[Exercise passage]

Some more strolling around and we chanced upon a wine shop stocking some local wines. I went in looking for wines made from the Mahua tree, which is indigenous to this region, but found Port and Shiraz made from grapes grown in Madhya Pradesh. We picked up one each along with a Sauvignon, out of curiosity. 

Back at the hotel, we climbed up to the rooftop and popped open our catch. The Shiraz and the Sauvignon were surprisingly good. I'm not a wine connoisseur, but I would rate these reds as good as some of the well known Indian brands and low-end imported ones. Feeling a little peckish, we ordered a Chilli Chicken and Mutton Seekh Kebabs; and Temple View restaurant did not disappoint. 




I was pleasantly surprised to find moist and meaty Seekh kebabs, which are hard to come by outside Muslim neighborhoods. These ones were studded with chillis and accompanied by a really fresh green chutney,  dotted with anardana seeds which added a delicious tang and crunch. The only low point of our evening was the Port. It tasted more like cough syrup and we couldn't even force a single gulp down our throats.

[/Exercise passage]

- Work order -
In the wine and kebab passage, what was the green chutney dotted with? Please answer in a few words.

[The data]

Relaxed structures: YInSe2

In YInSe2, every Se atom was replaced by S or Te. Each began in the structure of YInSe2, and the atoms and the lattice relaxed within its symmetry.

YInSe2 (R-3m), relaxed in SOGGA (VASP):
{"group": "R-3m", "cell": {"a": 4.028, "c": 22.763}, "sites": [["In", "3b", 0, 0, 0.5], ["Se", "6c", 0, 0, 0.2618], ["Y", "3a", 0, 0, 0]]}

YInSe2 (R-3m), relaxed in WC (GPAW):
{"group": "R-3m", "cell": {"a": 4.061, "c": 22.767}, "sites": [["In", "3b", 0, 0, 0.5], ["Se", "6c", 0, 0, 0.2623], ["Y", "3a", 0, 0, 0]]}

YInS2 (R-3m), relaxed in SOGGA (VASP):
{"group": "R-3m", "cell": {"a": 3.887, "c": 22.083}, "sites": [["In", "3b", 0, 0, 0.5], ["S", "6c", 0, 0, 0.2644], ["Y", "3a", 0, 0, 0]]}

YInS2 (R-3m), relaxed in WC (GPAW):
{"group": "R-3m", "cell": {"a": 3.915, "c": 22.089}, "sites": [["In", "3b", 0, 0, 0.5], ["S", "6c", 0, 0, 0.2648], ["Y", "3a", 0, 0, 0]]}

YInTe2 (R-3m), relaxed in PBEsol (Quantum ESPRESSO):
{"group": "R-3m", "cell": {"a": 4.31, "c": 23.797}, "sites": [["In", "3b", 0, 0, 0.5], ["Te", "6c", 0, 0, 0.2583], ["Y", "3a", 0, 0, 0]]}

YInTe2 (R-3m), relaxed in SOGGA (VASP):
{"group": "R-3m", "cell": {"a": 4.269, "c": 23.77}, "sites": [["In", "3b", 0, 0, 0.5], ["Te", "6c", 0, 0, 0.2575], ["Y", "3a", 0, 0, 0]]}

YInTe2 (R-3m), relaxed in WC (GPAW):
{"group": "R-3m", "cell": {"a": 4.309, "c": 23.77}, "sites": [["In", "3b", 0, 0, 0.5], ["Te", "6c", 0, 0, 0.2582], ["Y", "3a", 0, 0, 0]]}

YInS2 (R-3m), held on the lattice of YInSe2, relaxed in r2SCAN (VASP):
{"group": "R-3m", "cell": {"a": 4.138, "c": 23.156}, "sites": [["In", "3b", 0, 0, 0.5], ["S", "6c", 0, 0, 0.2695], ["Y", "3a", 0, 0, 0]]}

YInS2 (R-3m), held on the lattice of YInSe2, relaxed in PBEsol (Quantum ESPRESSO):
{"group": "R-3m", "cell": {"a": 4.06, "c": 22.79}, "sites": [["In", "3b", 0, 0, 0.5], ["S", "6c", 0, 0, 0.2681], ["Y", "3a", 0, 0, 0]]}

YInS2 (R-3m), held on the lattice of YInSe2, relaxed in SOGGA (VASP):
{"group": "R-3m", "cell": {"a": 4.028, "c": 22.763}, "sites": [["In", "3b", 0, 0, 0.5], ["S", "6c", 0, 0, 0.2677], ["Y", "3a", 0, 0, 0]]}

YInS2 (R-3m), held on the lattice of YInSe2, relaxed in WC (GPAW):
{"group": "R-3m", "cell": {"a": 4.061, "c": 22.768}, "sites": [["In", "3b", 0, 0, 0.5], ["S", "6c", 0, 0, 0.2681], ["Y", "3a", 0, 0, 0]]}
Relaxed structures: Ni4GeSi

One point defect at a time was put into Ni4GeSi: Ge-on-Si antisite; Ni vacancy (site 2 of 4); Si-on-Ni antisite (site 4 of 4). The perfect cell has 24 atoms. Its lattice was held, and the atoms relaxed.

A neutral Ge-on-Si antisite in Ni4GeSi (Pmn21), 24-atom cell, relaxed in PBEsol:
24
Lattice="-3.7325 5.0065 0 -3.7325 -5.0065 0 3.7325 0 7.0924" pbc="T T T"
Ni -5.6 2.064 0.438
Ni -1.865 2.064 0.438
Si -5.604 -0.208 0.801
Si -1.86 -0.208 0.801
Ni -3.732 -1.441 1.471
Ni -3.732 3.565 1.469
Ni 0 1.01 2.027
Ni -3.732 1.018 2.057
Ge -1.876 -2.702 2.747
Ge -1.856 2.305 2.747
Ni -1.897 -0.365 3.099
Ni -1.836 4.642 3.099
Ni 0 -2.122 3.969
Ni -3.732 -2.044 3.986
Ge 0 0.204 4.345
Si -3.732 0.219 4.355
Ni -1.84 -3.546 5.028
Ni -1.892 1.46 5.028
Ni -1.885 -1.009 5.619
Ni 1.885 -1.009 5.619
Ge 0 -2.296 6.297
Ge 0 2.69 6.301
Ni 0 -4.641 6.667
Ni 0 0.351 6.702

A neutral Ni vacancy (site 2 of 4) in Ni4GeSi (Pmn21), 24-atom cell, relaxed in PBEsol:
23
Lattice="-3.7325 5.0065 0 -3.7325 -5.0065 0 3.7325 0 7.0924" pbc="T T T"
Ni -5.593 2.067 0.426
Ni -1.872 2.067 0.426
Si -5.602 -0.202 0.817
Si -1.863 -0.202 0.817
Ni -3.732 -1.465 1.504
Ni -3.732 3.6 1.476
Ni -3.732 1.016 2.062
Ge -1.956 -2.763 2.728
Ge -1.777 2.243 2.728
Ni -1.847 -0.357 3.115
Ni -1.885 4.649 3.115
Ni 0 -2.097 3.934
Ni -3.732 -2.007 4.019
Si -3.732 0.255 4.336
Si 0 0.158 4.375
Ni -1.897 -3.562 4.992
Ni -1.836 1.444 4.992
Ni -1.876 -0.992 5.609
Ni 1.876 -0.992 5.609
Ge 0 -2.294 6.286
Ge 0 2.704 6.306
Ni 0 -4.622 6.687
Ni 0 0.343 6.688

A neutral Si-on-Ni antisite (site 4 of 4) in Ni4GeSi (Pmn21), 24-atom cell, relaxed in PBEsol:
24
Lattice="-3.7325 5.0065 0 -3.7325 -5.0065 0 3.7325 0 7.0924" pbc="T T T"
Ni -5.501 2.032 0.375
Ni -1.964 2.032 0.375
Si -5.67 -0.236 0.938
Si -1.794 -0.236 0.938
Ni -3.732 -1.441 1.305
Ni -3.732 3.528 1.55
Ni -3.732 0.954 1.952
Ni 0 1.023 2.024
Ge -1.847 -2.712 2.708
Ge -1.885 2.294 2.708
Ni -1.915 -0.363 3.198
Ni -1.818 4.644 3.198
Ni -3.732 -2.081 3.864
Ni 0 -2.112 3.986
Si 0 0.208 4.22
Si -3.732 0.245 4.396
Ni -1.93 -3.559 5.017
Ni -1.802 1.448 5.017
Ni -1.629 -0.922 5.748
Ni 1.629 -0.922 5.748
Ge 0 2.966 6.164
Ge 0 -2.533 6.261
Ni -3.732 0.234 6.715
Si 0 0.518 6.702

Relaxed structures: RuGa

One point defect at a time was put into strained RuGa: Ga vacancy; Ru-on-Ga antisite; Ru vacancy. The perfect cell has 32 atoms. Its lattice was held, and the atoms relaxed.

RuGa (P4/mmm), under -1.5% of biaxial strain in the (001) plane, relaxed in PBEsol (VASP):
{"group": "P4/mmm", "cell": {"a": 2.946, "c": 3.041}, "sites": [["Ga", "1a", 0, 0, 0], ["Ru", "1d", 0.5, 0.5, 0.5]]}

A neutral Ga vacancy in RuGa (P4/mmm), under -1.5% of biaxial strain in the (001) plane, 32-atom cell, relaxed in PBEsol (VASP):
{"group": "I4/mmm", "cell": {"a": 8.332, "c": 12.162}, "sites": [["Ga", "2b", 0, 0, 0.5], ["Ga", "4c", 0, 0.5, 0], ["Ga", "4d", 0, 0.5, 0.25], ["Ga", "4e", 0, 0, 0.2478], ["Ga", "8f", 0.25, 0.25, 0.25], ["Ga", "8h", 0.2453, 0.2453, 0], ["Ru", "16n", 0, 0.2486, 0.1252], ["Ru", "16n", 0, 0.2496, 0.3759]]}

A neutral Ru-on-Ga antisite in RuGa (P4/mmm), under -1.5% of biaxial strain in the (001) plane, 32-atom cell, relaxed in PBEsol (VASP):
{"group": "I4/mmm", "cell": {"a": 8.332, "c": 12.162}, "sites": [["Ga", "2b", 0, 0, 0.5], ["Ga", "4c", 0, 0.5, 0], ["Ga", "4d", 0, 0.5, 0.25], ["Ga", "4e", 0, 0, 0.2494], ["Ga", "8f", 0.25, 0.25, 0.25], ["Ga", "8h", 0.2478, 0.2478, 0], ["Ru", "2a", 0, 0, 0], ["Ru", "16n", 0, 0.2507, 0.1262], ["Ru", "16n", 0, 0.2515, 0.3751]]}

A neutral Ru vacancy in RuGa (P4/mmm), under -1.5% of biaxial strain in the (001) plane, 32-atom cell, relaxed in PBEsol (VASP):
{"group": "I4/mmm", "cell": {"a": 8.332, "c": 12.162}, "sites": [["Ga", "16n", 0, 0.2467, 0.376], ["Ga", "16n", 0, 0.2512, 0.125], ["Ru", "2a", 0, 0, 0], ["Ru", "4c", 0, 0.5, 0], ["Ru", "4d", 0, 0.5, 0.25], ["Ru", "4e", 0, 0, 0.2488], ["Ru", "8f", 0.25, 0.25, 0.25], ["Ru", "8h", 0.2485, 0.2485, 0.5]]}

[/The data]

- Solved problem -
Anardana seeds